Surveys gather information about a population by interviewing a smaller subset or sample. Confidence level and margin of error are calculated using the size of the population and the number of survey respondents to determine how accurately the sample represents the population.
Confidence level refers to the percentage of times the survey would yield the same results if it was administered again. Surveys most commonly have 90%, 95% or 99% confidence levels, with 95% being used as the default.
Margin of error refers to the expected difference between the actual survey results and the results if the entire population had taken the survey. A 5% margin of error is generally considered the default.
Let’s assume there is a 5% margin of error and evaluate the confidence level when there are between 500-10,000 people in a population and between 200-500 respondents in a survey (Figure 1). If we want the confidence level to be at least 90%, 200 respondents is only efficient when the population size is 500 people. However, if we have 300 respondents or more the confidence level is always 90% or larger regardless of the population size.
Figure 1
When we assume the confidence level is 95% with the same population and respondent sizes, we verify that we need at least 300 responses (Figure 2). When there are only 200 responses, the margin of error is larger than 5%, regardless of population size. At 300 responses, the margin of error is hovers around 5%. At 400 and 500 responses the margin of error is even lower.
Figure 2
Figure 1 slopes down, while Figure 2 slopes up because a higher confidence level is desirable while a lower margin of error is desirable.

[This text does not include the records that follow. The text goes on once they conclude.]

DFT results

Compound	Symmetry	System	Functional	Remark	Result	measured
tetragonal TaMoN	P4/nmm, #129	(110) face, thickness t = 8.7 Å	HSE06	doubtful: it includes the strain energy of another functional's geometry	surface energy γ 2.64 J/m^2	-
tetragonal TiNb14Al	P4/mmm, #123	-	HSEsol	-	average DOS within approximately ±0.4 eV of the Fermi level 1.004 states/eV per atom	-
monoclinic Cd3Zn2S3Te2	Cm, #8	(010) face, thickness t = 8.3 Å	HISS	-	ionization potential (IP) 6.54 eV	-
triclinic Mo6S7Br	P1, #1	middle pair	MACE-MPA-0 (machine-learned potential)	-	E_int of the pair (< 0 for attraction) 0.387 eV	-
HfPt2S6	R-3	sheet, 1 layer	HISS+SOC	-	effective mass of electrons 1.06 m0	-
tetragonal MoPt4	I4/m, #87	-	BEEF-vdW	-	average DOS within approximately ±0.4 eV of the Fermi level 0.906 states/eV per atom	-
Mg4IrRhSn2	P-6m2	Ni substituting for Rh, 1 in 4	HSE06	-	average DOS within approximately ±0.4 eV of the Fermi level 0.261 states/eV per atom	-
orthorhombic In3AlP2As2	Amm2, #38	substitutional gallium on the indium site (site 2 of 2), 1/12 substitution	DD-r²SCANH	-	calculated maximum gap around the Fermi energy 1.523 eV; calculated highest occupied to lowest unoccupied eigenvalue gap 1.523 eV	-
tetragonal MoNi9Al2	P4/mmm, #123	substitutional zinc on the nickel site (site 3 of 4), 1/36 substitution	PET-OMat-S (machine-learned potential)	-	substitution energy E_sub 0.17 eV	-
trigonal RbNaHgF6	P312, #149	neutral rubidium self-interstitial, 27-site supercell	LDA	doubtful: the average over energy may be far from the value at the Fermi level itself, and can even change the other way	average DOS within approximately ±0.4 eV of the Fermi level 0.616 states/eV per atom	-
trigonal U2PN2	P-3m1, #164	(11-20) face, thickness t = 3.7 Å	LDA+SOC	doubtful	electron work function 3.28 eV	-
Ir2Co3Ag	Pmm2	-	GAM	-	average DOS within approximately ±0.4 eV of the Fermi level 1.194 states/eV per atom; spin polarisation near the Fermi level -45.22 %; maximum spin magnetic moment on a single atom 1.921 μ_B	-
tetragonal digallium pentatelluride	I4/m, #87	-	PBEsol	-	unit-cell edge length a 7.876 Å; unit-cell parameter c 6.810 Å	a = 7.913, c = 6.848 Å (X-ray diffraction)
cubic Ti4Co7Si6	Im-3m, #229	neutral cobalt-on-titanium antisite, 34-site supercell	r²SCAN	-	average outward movement of the atoms coordinating the defect site -0.032 Å; maximum atomic displacement in the host lattice 0.080 Å	-
Co4GaSe8	F-43m	-	PET-OMat-S (machine-learned potential)	-	bulk modulus B 60 GPa	-
beta-tellurium trioxide	-	-	HSE06	-	calculated maximum gap around the Fermi energy 2.869 eV; calculated highest occupied to lowest unoccupied eigenvalue gap 2.869 eV	optical gap = 3.1 eV (at an unstated temperature, by diffuse reflectance)
hexagonal YCo3Ga2	P6/mmm, #191	neutral yttrium vacancy (18-fold site), 36-atom cell, μi = μi(pure element)	HSE06	doubtful: it includes the strain energy of another functional's geometry	formation energy E_f 3.99 eV	-
VMo2NbSe8	P-6m2	neutral Se vacancy (site 1 of 4), 36-atom cell	PBEsol+DMFT	-	largest paramagnetic-state d-shell local moment at long times 0.709 μ_B; maximum short-time (τ = 0) d-shell moment 1.928 μ_B	-
monoclinic HfZrS2Se2	C2/m, #12	two-dimensional crystal, 2 ML	HSE03	-	ionization potential (IP) 6.37 eV	-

When the population size is at least 5,000, the confidence level and margin of error plateau regardless of response size. When we enlarge the population size to 30,000, we see a slight change in confidence level and margin of error around 20,000, which is negligible because it’s less than a percent.
Commonly analyzed segments in a survey include customer size, industry, location and job function. When there are at least 300 responses to a survey, we can begin to segment the data. Specifically, we begin to have enough responses to analyze sub-segments within a segment. For instance, purchasing is a part of the job function segment and is considered thin data unless there are around 50 respondents.
At least 300 responses are required to curate a survey with a 5% margin of error and a 95% confidence level. This is a starting point because the more responses there are, the more heavily the survey can be analyzed on a segment basis.